Saturday, 24 October 2015

Who cycles? The demographics of cycling in Hackney

Guardian journalists are publicly debating the issue of socio-economic class, culture and the propensity to cycle. This is good as understanding these things should have a beneficial impact on policy development.

The cycle bloggers (and some academics and journalists) would have us believe that the matter of those who do and do not cycle is one-dimensional. They say that the main thing that prevents people from cycling is fear of road traffic linked to feelings of personal safety. However the picture below suggests that the picture is more complicated.

Below are some of the statistics relating to cycling. The information comes from three sources. Firstly Census 2011. The Census is a good data source because it cannot be manipulated, participation is mandatory and, unlike many cycling surveys that are promulgated, it shows how people actually travel, not how they 'say' they might travel. The other authoritative surveys are Transport for London's Travel Demand Survey and Transport for London's analysis of cycling potential (the number of journeys that might be cycled).

Note also that there is academic research which suggests that Census figures are a good proxy for cycling statistics generally.

If you cycle in London you will probably live in inner London

Census 2011 found that 7.2% of commuters in inner London cycled to work compared to 2.3% overall. Hackney has the highest level of cycling commuters of any London borough, double the inner London average, at 15.4% and much higher than the next highest borough, Islington, at 10.1%.

Transport for London's survey, the London Travel Demand Survey reports 7% of all journeys (not just commuting journeys) are undertaken by cycle in Hackney. TfL's analysis of cycling potential indicates that Hackney has been particularly effective in realising its' cycling potential with 24% of cycleable journeys actually being cycled, almost 10% higher than the next borough (Hammersmith and Fulham).

However, if you live in Harrow you almost certainly won't cycle to work. Only 869 (or 0.8%) of residents do so.

If you cycle in Hackney you'll probably be white British

Further analysis of Census 2011 shows the importance of culture and socio-economic class.  21.6% of white British commuters cycle, 4.3% of black commuters do. This means 61% of those residents of Hackney who cycle to work are white British (if 'other white' Census categories are included, the figure rises to 85%). 

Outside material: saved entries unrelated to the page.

Re 6.91 0.73 11.17
Re 4.189 0.841 11.169
Re 2.823 3.207 11.169
Re 1.363 5.51 11.169
Re 4.087 5.619 11.17
Re 6.794 -3.922 11.331
Re 1.484 0.857 11.331
Re 0 7.845 11.331
Re 5.491 -3.172 13.415
Re 1.386 -0.799 13.45
Re 4.122 -0.791 13.375
Re 6.906 -0.815 13.374
Re 0.001 1.599 13.45
Re 2.786 1.609 13.414
Re 5.531 1.608 13.376
Re 1.376 3.966 13.375
Re 4.158 3.986 13.376
Re 6.892 3.979 13.445
Re -0.001 6.341 13.415
Re 2.747 6.388 13.374
Re 2.763 0.001 15.649
Re 5.516 0 15.633
Re 1.382 2.392 15.649
Re 6.894 2.383 15.648
Re 2.758 4.777 15.633
Re 5.511 4.779 15.648
Re 4.131 -2.387 15.654
Re 6.89 -2.385 15.65
Re -0.003 -0.001 15.663
Re 4.14 2.39 15.654
Re -0.002 4.771 15.654
Re 1.38 7.159 15.65
Re 5.521 -3.186 17.854
Re 1.385 -0.796 17.863
Re 4.145 -0.796 17.855
Re 6.899 -0.792 17.859
Re 0.003 1.598 17.863
Re 2.759 1.593 17.862
Re 5.516 1.591 17.855
Re 1.383 3.987 17.855
Re 4.136 3.981 17.855
Re 6.896 3.982 17.871
Re 0.001 6.374 17.854
Re 2.764 6.37 17.859
Re 4.136 -2.39 20.085
Re 6.895 -2.391 20.086
Re -0.001 0 20.082
Re 2.758 -0.002 20.089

Note also from the graph below that the Census category of Black/African/Caribbean/Black British people are major users of the bus.

If you cycle in Hackney you'll probably have a white collar job

The Census reports socio-economic classifications against method of travel to work. Higher professional occupations are hugely over-represented in the cycling figures. 

22.5% of those in higher professional occupations cycle to work. In comparison 7.1% (a third) of those in semi-routine occupations do. 63% 
of those residents of Hackney who cycle to work are in managerial, administrative or professional occupations.

If you cycle in Hackney you'll probably be aged 30 to 34

20.6% of those aged between 30 and 34 cycle to work. Only 9.9% of those between 20 and 24 years do. 55% of those residents of Hackney that cycle to work are aged between 25 and 34 years old.

If you cycle in Hackney you'll probably be male, but are more likely to be female than in any other London borough

In countries where cycling is much more prevalent there is close to parity in cycling rates between the genders. Although it is some way off parity, Hackney is significantly better than the inner London average. 

Cambridge in particular does well both in terms of levels of cycling and gender balance.


If you cycle in London you will probably live in inner London. If you are a Hackney resident you will probably be white; have a managerial, administrative or professional occupation; and be a 25 to 34 year old male. 

The absolute figures for ethnicity are telling: of the 16,411 who cycle to work in Hackney the Office of National Statistics classify 13,875 (85%) as 'White'. This is in the context of a resident population of 246,270 in one of the most diverse boroughs in the UK with a walking share of all trips at 37%; bus trips at 26% (the highest in the UK) and cycle trips of 7%.

The cycle bloggers would have us believe that everyone wants to cycle and the single thing that would make people cycle would be to introduce separated cycle tracks, bus stop bypasses and associated junction treatments to our streets. They say this course of action should be pursued, whatever the cost and regardless of detriment to others (in particular people walking and those using the bus). The argument is that it is largely fear of motor vehicles that puts non-cyclists off from cycling.

This cannot be true. Is the proposition that fear is behind the five fold difference in cycling rates of 21% to 4.3% of two different ethnic groups really plausible? Similarly can anyone truly believe that it is fear of motor traffic alone that means that one socio-economic group cycles at a rate of 22.5% and another at 7.1%? The differing rates between different age groups are clearly also worthy of more analysis and consideration.

Although road safety fears will be a reason why people choose not to cycle it simply cannot be the only reason. More sophistication is needed if the right mix of policies are to be pursued so as to genuinely encourage a broader range of people to cycle. The vogue for segregated tracks on relatively narrow roads seems to additionally privilege an already privileged group - by giving this group dedicated street space. This space is given to the detriment of walkers and bus users, and walking and buses are the most space efficient modes of transport. After all, not all may wish to cycle and many may simply want to get on the bus and read a book!